#### Activity:
All of the entries below should be copied exactly as they appear.

Saved data entries:
------

Relaxed structures: Cu2C3S3

Hydrostatic pressure was applied to Cu2C3S3. The atoms and the lattice relaxed at each pressure.

Cu2C3S3 (P-1), relaxed in r2SCAN (VASP):
{"group": "P-1", "cell": {"a": 3.876, "b": 8.234, "c": 8.316, "alpha": 63.45, "beta": 83.7, "gamma": 83.5}, "sites": [["C", "2i", 0.3055, 0.5929, 0.0901], ["C", "2i", 0.3805, 0.6835, 0.9037], ["C", "2i", 0.4285, 0.4109, 0.1851], ["Cu", "1a", 0, 0, 0], ["Cu", "1f", 0.5, 0, 0.5], ["Cu", "2i", 0.2062, 0.6283, 0.4755], ["S", "2i", 0.0433, 0.7063, 0.198], ["S", "2i", 0.2361, 0.9116, 0.7847], ["S", "2i", 0.355, 0.2997, 0.4206]]}

Cu2C3S3 (P-1), at 3 GPa, relaxed in r2SCAN (VASP):
{"group": "P-1", "cell": {"a": 3.751, "b": 8.043, "c": 8.201, "alpha": 64.49, "beta": 85.5, "gamma": 86.44}, "sites": [["C", "2i", 0.3002, 0.5923, 0.0897], ["C", "2i", 0.3913, 0.6854, 0.9048], ["C", "2i", 0.4122, 0.4083, 0.1835], ["Cu", "1a", 0, 0, 0], ["Cu", "1f", 0.5, 0, 0.5], ["Cu", "2i", 0.2223, 0.6278, 0.4749], ["S", "2i", 0.0387, 0.705, 0.1981], ["S", "2i", 0.2622, 0.9156, 0.7878], ["S", "2i", 0.3246, 0.2954, 0.4175]]}

Cu2C3S3 (P-1), at 3 GPa, relaxed in PBEsol (VASP):
{"group": "P-1", "cell": {"a": 3.671, "b": 8.138, "c": 8.141, "alpha": 63.84, "beta": 84.32, "gamma": 86.1}, "sites": [["C", "2i", 0.2897, 0.0887, 0.5925], ["C", "2i", 0.3768, 0.9019, 0.6858], ["C", "2i", 0.4154, 0.1851, 0.4083], ["Cu", "1a", 0, 0, 0], ["Cu", "1e", 0.5, 0.5, 0], ["Cu", "2i", 0.2174, 0.4749, 0.6212], ["S", "2i", 0.0155, 0.1952, 0.7054], ["S", "2i", 0.2265, 0.7814, 0.9151], ["S", "2i", 0.3336, 0.4208, 0.2954]]}

Cu2C3S3 (P-1), at 6 GPa, relaxed in r2SCAN (VASP):
{"group": "P-1", "cell": {"a": 3.668, "b": 7.803, "c": 8.122, "alpha": 114.85, "beta": 94.43, "gamma": 91.38}, "sites": [["C", "2i", 0.299, 0.5889, 0.9069], ["C", "2i", 0.3867, 0.4012, 0.8176], ["C", "2i", 0.4164, 0.6891, 0.0911], ["Cu", "1a", 0, 0, 0], ["Cu", "1f", 0.5, 0, 0.5], ["Cu", "2i", 0.2537, 0.6239, 0.5182], ["S", "2i", 0.0458, 0.6975, 0.7926], ["S", "2i", 0.2743, 0.2818, 0.5841], ["S", "2i", 0.3305, 0.9252, 0.2027]]}

Cu2C3S3 (P-1), at 6 GPa, relaxed in PBEsol (VASP):
{"group": "P-1", "cell": {"a": 3.561, "b": 7.832, "c": 7.951, "alpha": 115.65, "beta": 94.3, "gamma": 95.23}, "sites": [["C", "2i", 0.29, 0.5784, 0.8989], ["C", "2i", 0.3517, 0.3874, 0.8158], ["C", "2i", 0.4447, 0.6934, 0.0853], ["Cu", "1a", 0, 0, 0], ["Cu", "1f", 0.5, 0, 0.5], ["Cu", "2i", 0.2739, 0.6107, 0.4947], ["S", "2i", 0.0345, 0.6735, 0.7731], ["S", "2i", 0.2112, 0.254, 0.5767], ["S", "2i", 0.4227, 0.9363, 0.1883]]}

Cu2C3S3 (P-1), at 9 GPa, relaxed in r2SCAN (VASP):
{"group": "P-1", "cell": {"a": 3.563, "b": 7.828, "c": 7.972, "alpha": 115.73, "beta": 94.49, "gamma": 95.02}, "sites": [["C", "2i", 0.2902, 0.5786, 0.8998], ["C", "2i", 0.3532, 0.3881, 0.8163], ["C", "2i", 0.4429, 0.6927, 0.0856], ["Cu", "1a", 0, 0, 0], ["Cu", "1f", 0.5, 0, 0.5], ["Cu", "2i", 0.2739, 0.6111, 0.4956], ["S", "2i", 0.0377, 0.6752, 0.7747], ["S", "2i", 0.2144, 0.2552, 0.5779], ["S", "2i", 0.4119, 0.9346, 0.19]]}

Cu2C3S3 (P-1), at 9 GPa, relaxed in PBEsol (VASP):
{"group": "P-1", "cell": {"a": 3.487, "b": 7.819, "c": 7.856, "alpha": 115.73, "beta": 93.59, "gamma": 96.54}, "sites": [["C", "2i", 0.2863, 0.5761, 0.8976], ["C", "2i", 0.3383, 0.3838, 0.8155], ["C", "2i", 0.4543, 0.6945, 0.084], ["Cu", "1a", 0, 0, 0], ["Cu", "1f", 0.5, 0, 0.5], ["Cu", "2i", 0.286, 0.6127, 0.495], ["S", "2i", 0.0286, 0.6687, 0.7701], ["S", "2i", 0.184, 0.2453, 0.5754], ["S", "2i", 0.4507, 0.9391, 0.1842]]}

Cu2C3S3 (P-1), at 12 GPa, relaxed in r2SCAN (VASP):
{"group": "P-1", "cell": {"a": 3.494, "b": 7.825, "c": 7.892, "alpha": 115.92, "beta": 93.93, "gamma": 96.01}, "sites": [["C", "2i", 0.2868, 0.5766, 0.8986], ["C", "2i", 0.3423, 0.3851, 0.8159], ["C", "2i", 0.451, 0.6937, 0.0847], ["Cu", "1a", 0, 0, 0], ["Cu", "1f", 0.5, 0, 0.5], ["Cu", "2i", 0.2839, 0.612, 0.4954], ["S", "2i", 0.0323, 0.6707, 0.7719], ["S", "2i", 0.1919, 0.2479, 0.5764], ["S", "2i", 0.4368, 0.9371, 0.1868]]}

Cu2C3S3 (P-1), at 12 GPa, relaxed in PBEsol (VASP):
{"group": "P-1", "cell": {"a": 3.435, "b": 7.793, "c": 7.801, "alpha": 115.77, "beta": 93.29, "gamma": 97.22}, "sites": [["C", "2i", 0.2836, 0.5754, 0.8971], ["C", "2i", 0.3312, 0.3822, 0.8153], ["C", "2i", 0.4584, 0.6954, 0.0838], ["Cu", "1a", 0, 0, 0], ["Cu", "1f", 0.5, 0, 0.5], ["Cu", "2i", 0.2933, 0.6142, 0.496], ["S", "2i", 0.024, 0.6671, 0.7687], ["S", "2i", 0.1688, 0.2411, 0.5749], ["S", "2i", 0.4628, 0.941, 0.1833]]}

------

#### Answer space:
Relaxed structures: Cu2C3S3

Hydrostatic pressure was applied to Cu2C3S3. The atoms and the lattice relaxed at each pressure.

Cu2C3S3 (P-1), relaxed in r2SCAN (VASP):
{"group": "P-1", "cell": {"a": 3.876, "b": 8.234, "c": 8.316, "alpha": 63.45, "beta": 83.7, "gamma": 83.5}, "sites": [["C", "2i", 0.3055, 0.5929, 0.0901], ["C", "2i", 0.3805, 0.6835, 0.9037], ["C", "2i", 0.4285, 0.4109, 0.1851], ["Cu", "1a", 0, 0, 0], ["Cu", "1f", 0.5, 0, 0.5], ["Cu", "2i", 0.2062, 0.6283, 0.4755], ["S", "2i", 0.0433, 0.7063, 0.198], ["S", "2i", 0.2361, 0.9116, 0.7847], ["S", "2i", 0.355, 0.2997, 0.4206]]}

Cu2C3S3 (P-1), at 3 GPa, relaxed in r2SCAN (VASP):
{"group": "P-1", "cell": {"a": 3.751, "b": 8.043, "c": 8.201, "alpha": 64.49, "beta": 85.5, "gamma": 86.44}, "sites": [["C", "2i", 0.3002, 0.5923, 0.0897], ["C", "2i", 0.3913, 0.6854, 0.9048], ["C", "2i", 0.4122, 0.4083, 0.1835], ["Cu", "1a", 0, 0, 0], ["Cu", "1f", 0.5, 0, 0.5], ["Cu", "2i", 0.2223, 0.6278, 0.4749], ["S", "2i", 0.0387, 0.705, 0.1981], ["S", "2i", 0.2622, 0.9156, 0.7878], ["S", "2i", 0.3246, 0.2954, 0.4175]]}

Cu2C3S3 (P-1), at 3 GPa, relaxed in PBEsol (VASP):
{"group": "P-1", "cell": {"a": 3.671, "b": 8.138, "c": 8.141, "alpha": 63.84, "beta": 84.32, "gamma": 86.1}, "sites": [["C", "2i", 0.2897, 0.0887, 0.5925], ["C", "2i", 0.3768, 0.9019, 0.6858], ["C", "2i", 0.4154, 0.1851, 0.4083], ["Cu", "1a", 0, 0, 0], ["Cu", "1e", 0.5, 0.5, 0], ["Cu", "2i", 0.2174, 0.4749, 0.6212], ["S", "2i", 0.0155, 0.1952, 0.7054], ["S", "2i", 0.2265, 0.7814, 0.9151], ["S", "2i", 0.3336, 0.4208, 0.2954]]}

Cu2C3S3 (P-1), at 6 GPa, relaxed in r2SCAN (VASP):
{"group": "P-1", "cell": {"a": 3.668, "b": 7.803, "c": 8.122, "alpha": 114.85, "beta": 94.43, "gamma": 91.38}, "sites": [["C", "2i", 0.299, 0.5889, 0.9069], ["C", "2i", 0.3867, 0.4012, 0.8176], ["C", "2i", 0.4164, 0.6891, 0.0911], ["Cu", "1a", 0, 0, 0], ["Cu", "1f", 0.5, 0, 0.5], ["Cu", "2i", 0.2537, 0.6239, 0.5182], ["S", "2i", 0.0458, 0.6975, 0.7926], ["S", "2i", 0.2743, 0.2818, 0.5841], ["S", "2i", 0.3305, 0.9252, 0.2027]]}

Cu2C3S3 (P-1), at 6 GPa, relaxed in PBEsol (VASP):
{"group": "P-1", "cell": {"a": 3.561, "b": 7.832, "c": 7.951, "alpha": 115.65, "beta": 94.3, "gamma": 95.23}, "sites": [["C", "2i", 0.29, 0.5784, 0.8989], ["C", "2i", 0.3517, 0.3874, 0.8158], ["C", "2i", 0.4447, 0.6934, 0.0853], ["Cu", "1a", 0, 0, 0], ["Cu", "1f", 0.5, 0, 0.5], ["Cu", "2i", 0.2739, 0.6107, 0.4947], ["S", "2i", 0.0345, 0.6735, 0.7731], ["S", "2i", 0.2112, 0.254, 0.5767], ["S", "2i", 0.4227, 0.9363, 0.1883]]}

Cu2C3S3 (P-1), at 9 GPa, relaxed in r2SCAN (VASP):
{"group": "P-1", "cell": {"a": 3.563, "b": 7.828, "c": 7.972, "alpha": 115.73, "beta": 94.49, "gamma": 95.02}, "sites": [["C", "2i", 0.2902, 0.5786, 0.8998], ["C", "2i", 0.3532, 0.3881, 0.8163], ["C", "2i", 0.4429, 0.6927, 0.0856], ["Cu", "1a", 0, 0, 0], ["Cu", "1f", 0.5, 0, 0.5], ["Cu", "2i", 0.2739, 0.6111, 0.4956], ["S", "2i", 0.0377, 0.6752, 0.7747], ["S", "2i", 0.2144, 0.2552, 0.5779], ["S", "2i", 0.4119, 0.9346, 0.19]]}

Cu2C3S3 (P-1), at 9 GPa, relaxed in PBEsol (VASP):
{"group": "P-1", "cell": {"a": 3.487, "b": 7.819, "c": 7.856, "alpha": 115.73, "beta": 93.59, "gamma": 96.54}, "sites": [["C", "2i", 0.2863, 0.5761, 0.8976], ["C", "2i", 0.3383, 0.3838, 0.8155], ["C", "2i", 0.4543, 0.6945, 0.084], ["Cu", "1a", 0, 0, 0], ["Cu", "1f", 0.5, 0, 0.5], ["Cu", "2i", 0.286, 0.6127, 0.495], ["S", "2i", 0.0286, 0.6687, 0.7701], ["S", "2i", 0.184, 0.2453, 0.5754], ["S", "2i", 0.4507, 0.9391, 0.1842]]}

Cu2C3S3 (P-1), at 12 GPa, relaxed in r2SCAN (VASP):
{"group": "P-1", "cell": {"a": 3.494, "b": 7.825, "c": 7.892, "alpha": 115.92, "beta": 93.93, "gamma": 96.01}, "sites": [["C", "2i", 0.2868, 0.5766, 0.8986], ["C", "2i", 0.3423, 0.3851, 0.8159], ["C", "2i", 0.451, 0.6937, 0.0847], ["Cu", "1a", 0, 0, 0], ["Cu", "1f", 0.5, 0, 0.5], ["Cu", "2i", 0.2839, 0.612, 0.4954], ["S", "2i", 0.0323, 0.6707, 0.7719], ["S", "2i", 0.1919, 0.2479, 0.5764], ["S", "2i", 0.4368, 0.9371, 0.1868]]}

Cu2C3S3 (P-1), at 12 GPa, relaxed in PBEsol (VASP):
{"group": "P-1", "cell": {"a": 3.435, "b": 7.793, "c": 7.801, "alpha": 115.77, "beta": 93.29, "gamma": 97.22}, "sites": [["C", "2i", 0.2836, 0.5754, 0.8971], ["C", "2i", 0.3312, 0.3822, 0.8153], ["C", "2i", 0.4584, 0.6954, 0.0838], ["Cu", "1a", 0, 0, 0], ["Cu", "1f", 0.5, 0, 0.5], ["Cu", "2i", 0.2933, 0.6142, 0.496], ["S", "2i", 0.024, 0.6671, 0.7687], ["S", "2i", 0.1688, 0.2411, 0.5749], ["S", "2i", 0.4628, 0.941, 0.1833]]}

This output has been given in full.